(Passage to read):
Thursday, 18 December 2025

A Parallel Concerto—Mozart, Split Stitch and Zari

16 December 2025




Today I sat with the piece — the third in the Co-creation series — working on it for hours at a stretch. I wanted to fill in the space created by the couched gold thread with a colour that echoed the muddy-coloured crochet I’d  added later. The crochet had made the piece feel bulky, and I wanted the whole to read as a continuum — to draw some of that colour inward, into the inner sanctum, as it were.

I put on some music — an album of Mozart’s violin concertos. I hadn’t really listened to Mozart for a long time. In my thirties I was a devoted listener; I ruined many cassettes playing them endlessly in the car. I was never very fond of his symphonies, but the chamber music, the clarinet concertos, the piano works — those I loved. I even named my black Labrador Mozart.

I wasn’t so familiar with the violin concertos. But as I listened, and by the time I reached the Fourth Concerto in D major, I began to notice a pattern. Mozart would take a melodic line that was  poignant, even melancholic and suddenly, shift it. There was no preamble, no warning. It was as if he was saying: enough. Enough dwelling on pain. Enough dwelling on happiness. Enough dwelling in darkness. This interchange kept occurring, and somehow he even managed to create melancholy within a major key. I don’t know how he did it.

At the same time, I was struggling with my single-strand split stitch. I was working on a fabric base that had been ruptured; the organza threads were everywhere, constantly catching in my needle as I tried to lay the floss against the surface and pick into the twist. I kept struggling to control it.

(What the task requires): According to the blog post on embroidery and Mozart, what kind of stitch was the writer struggling with while the music played?

(Records provided):
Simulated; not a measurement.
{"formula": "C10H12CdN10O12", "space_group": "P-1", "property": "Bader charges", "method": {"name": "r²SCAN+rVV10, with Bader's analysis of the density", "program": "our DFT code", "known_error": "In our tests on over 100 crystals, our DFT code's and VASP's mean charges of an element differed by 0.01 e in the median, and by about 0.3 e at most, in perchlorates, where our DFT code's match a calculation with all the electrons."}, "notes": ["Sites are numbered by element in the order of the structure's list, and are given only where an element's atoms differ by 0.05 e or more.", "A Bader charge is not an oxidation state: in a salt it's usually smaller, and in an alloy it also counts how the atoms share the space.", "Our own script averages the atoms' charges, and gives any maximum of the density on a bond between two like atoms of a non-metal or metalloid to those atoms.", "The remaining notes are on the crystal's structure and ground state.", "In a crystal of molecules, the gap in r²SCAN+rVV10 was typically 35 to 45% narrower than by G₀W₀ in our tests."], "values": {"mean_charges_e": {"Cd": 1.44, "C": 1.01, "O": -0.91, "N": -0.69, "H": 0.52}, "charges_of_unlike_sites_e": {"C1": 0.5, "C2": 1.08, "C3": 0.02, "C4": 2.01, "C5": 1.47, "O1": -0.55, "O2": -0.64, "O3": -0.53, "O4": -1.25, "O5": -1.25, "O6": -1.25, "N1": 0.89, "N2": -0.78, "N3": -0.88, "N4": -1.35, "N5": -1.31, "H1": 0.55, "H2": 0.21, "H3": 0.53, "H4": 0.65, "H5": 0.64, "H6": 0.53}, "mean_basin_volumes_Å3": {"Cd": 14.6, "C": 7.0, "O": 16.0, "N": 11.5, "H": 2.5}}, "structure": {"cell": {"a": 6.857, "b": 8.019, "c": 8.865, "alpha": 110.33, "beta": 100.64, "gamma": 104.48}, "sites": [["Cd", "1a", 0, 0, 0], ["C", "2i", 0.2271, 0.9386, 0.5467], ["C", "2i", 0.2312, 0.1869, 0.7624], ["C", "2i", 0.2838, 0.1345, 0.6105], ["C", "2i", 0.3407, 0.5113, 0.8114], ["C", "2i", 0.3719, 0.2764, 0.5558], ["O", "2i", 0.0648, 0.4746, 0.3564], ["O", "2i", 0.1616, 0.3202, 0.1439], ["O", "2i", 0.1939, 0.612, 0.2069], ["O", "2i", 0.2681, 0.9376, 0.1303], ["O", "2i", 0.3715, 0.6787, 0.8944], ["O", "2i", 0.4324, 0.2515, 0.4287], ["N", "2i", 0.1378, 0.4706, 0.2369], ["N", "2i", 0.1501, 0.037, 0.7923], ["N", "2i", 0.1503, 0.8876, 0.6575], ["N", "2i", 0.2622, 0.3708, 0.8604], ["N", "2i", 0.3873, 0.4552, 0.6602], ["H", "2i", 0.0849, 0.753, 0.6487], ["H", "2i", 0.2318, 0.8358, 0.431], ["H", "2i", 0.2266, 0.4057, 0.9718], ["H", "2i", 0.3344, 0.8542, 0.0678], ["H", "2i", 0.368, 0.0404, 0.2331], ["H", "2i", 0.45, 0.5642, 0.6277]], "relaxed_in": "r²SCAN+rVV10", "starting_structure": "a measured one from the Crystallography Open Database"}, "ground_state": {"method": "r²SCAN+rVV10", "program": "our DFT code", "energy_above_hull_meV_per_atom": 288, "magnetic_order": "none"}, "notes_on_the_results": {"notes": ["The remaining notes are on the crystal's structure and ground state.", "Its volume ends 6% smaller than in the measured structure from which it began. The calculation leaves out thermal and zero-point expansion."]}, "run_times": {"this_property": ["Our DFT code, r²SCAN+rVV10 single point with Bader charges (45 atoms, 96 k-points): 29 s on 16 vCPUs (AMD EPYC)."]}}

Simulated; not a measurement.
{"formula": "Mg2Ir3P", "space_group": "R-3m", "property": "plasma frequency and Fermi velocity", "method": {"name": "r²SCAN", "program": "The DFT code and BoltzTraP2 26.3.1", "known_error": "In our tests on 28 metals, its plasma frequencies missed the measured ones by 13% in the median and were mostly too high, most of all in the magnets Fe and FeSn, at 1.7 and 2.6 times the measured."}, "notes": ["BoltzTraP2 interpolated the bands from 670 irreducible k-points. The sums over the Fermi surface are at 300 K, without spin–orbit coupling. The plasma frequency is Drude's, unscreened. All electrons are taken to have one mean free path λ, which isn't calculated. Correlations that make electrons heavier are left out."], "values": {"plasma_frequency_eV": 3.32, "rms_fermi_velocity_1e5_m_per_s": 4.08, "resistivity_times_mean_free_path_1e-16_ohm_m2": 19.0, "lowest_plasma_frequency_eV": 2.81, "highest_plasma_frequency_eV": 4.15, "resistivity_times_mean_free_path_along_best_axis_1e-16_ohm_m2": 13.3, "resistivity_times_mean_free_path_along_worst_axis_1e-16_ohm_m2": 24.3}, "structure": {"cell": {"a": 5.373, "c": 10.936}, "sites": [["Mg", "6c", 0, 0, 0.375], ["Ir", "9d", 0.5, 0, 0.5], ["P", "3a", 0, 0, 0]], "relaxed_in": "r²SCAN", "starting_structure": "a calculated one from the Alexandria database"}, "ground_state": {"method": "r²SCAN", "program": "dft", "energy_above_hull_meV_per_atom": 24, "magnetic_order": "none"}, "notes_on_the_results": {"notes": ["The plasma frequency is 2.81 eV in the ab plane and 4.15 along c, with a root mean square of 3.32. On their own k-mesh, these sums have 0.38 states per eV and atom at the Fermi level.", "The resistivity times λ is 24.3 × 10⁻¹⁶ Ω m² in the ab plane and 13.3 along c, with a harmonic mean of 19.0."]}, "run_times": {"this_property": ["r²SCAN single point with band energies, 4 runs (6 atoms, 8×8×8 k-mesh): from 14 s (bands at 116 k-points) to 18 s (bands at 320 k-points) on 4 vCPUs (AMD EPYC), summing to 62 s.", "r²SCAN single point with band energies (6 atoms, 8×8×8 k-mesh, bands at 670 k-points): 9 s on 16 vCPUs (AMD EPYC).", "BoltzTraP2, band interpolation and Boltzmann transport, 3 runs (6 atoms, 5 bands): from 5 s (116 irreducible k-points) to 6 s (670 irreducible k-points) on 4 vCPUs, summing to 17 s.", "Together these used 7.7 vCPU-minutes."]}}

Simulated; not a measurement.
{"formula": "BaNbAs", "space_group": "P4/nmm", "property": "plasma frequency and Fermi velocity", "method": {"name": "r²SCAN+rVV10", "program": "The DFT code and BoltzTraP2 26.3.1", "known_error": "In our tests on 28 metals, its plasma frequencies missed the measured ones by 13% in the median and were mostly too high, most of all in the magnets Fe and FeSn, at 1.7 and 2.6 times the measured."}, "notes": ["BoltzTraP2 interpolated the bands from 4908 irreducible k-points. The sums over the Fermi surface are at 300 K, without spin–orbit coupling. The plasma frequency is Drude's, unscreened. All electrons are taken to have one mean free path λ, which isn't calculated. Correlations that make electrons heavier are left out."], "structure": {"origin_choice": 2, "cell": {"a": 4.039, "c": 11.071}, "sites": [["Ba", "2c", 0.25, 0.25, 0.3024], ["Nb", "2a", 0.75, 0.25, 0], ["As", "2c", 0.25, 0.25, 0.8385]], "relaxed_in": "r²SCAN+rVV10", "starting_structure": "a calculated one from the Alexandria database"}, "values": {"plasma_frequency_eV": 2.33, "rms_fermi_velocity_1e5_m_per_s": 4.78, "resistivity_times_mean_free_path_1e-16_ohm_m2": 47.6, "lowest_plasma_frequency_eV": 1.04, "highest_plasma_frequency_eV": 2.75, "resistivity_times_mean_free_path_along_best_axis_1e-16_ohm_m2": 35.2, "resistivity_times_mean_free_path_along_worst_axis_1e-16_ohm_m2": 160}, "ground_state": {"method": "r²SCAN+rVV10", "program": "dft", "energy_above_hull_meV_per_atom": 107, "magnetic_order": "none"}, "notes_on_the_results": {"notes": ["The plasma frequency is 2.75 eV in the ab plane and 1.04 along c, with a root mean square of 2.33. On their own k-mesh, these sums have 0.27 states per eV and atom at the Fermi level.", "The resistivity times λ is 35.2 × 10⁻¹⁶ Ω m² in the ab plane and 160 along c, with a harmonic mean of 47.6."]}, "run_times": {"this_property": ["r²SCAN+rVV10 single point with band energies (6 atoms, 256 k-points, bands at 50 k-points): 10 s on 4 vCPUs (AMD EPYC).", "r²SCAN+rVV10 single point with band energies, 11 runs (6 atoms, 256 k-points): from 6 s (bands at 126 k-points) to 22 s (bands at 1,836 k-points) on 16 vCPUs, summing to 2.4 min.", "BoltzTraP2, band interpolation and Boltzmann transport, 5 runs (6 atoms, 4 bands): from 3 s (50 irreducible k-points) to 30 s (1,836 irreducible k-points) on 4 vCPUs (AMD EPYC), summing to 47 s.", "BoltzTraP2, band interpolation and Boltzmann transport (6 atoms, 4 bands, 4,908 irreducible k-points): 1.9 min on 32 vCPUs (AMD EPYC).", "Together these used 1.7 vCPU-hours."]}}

(Answer to the problem): A single-strand split stitch.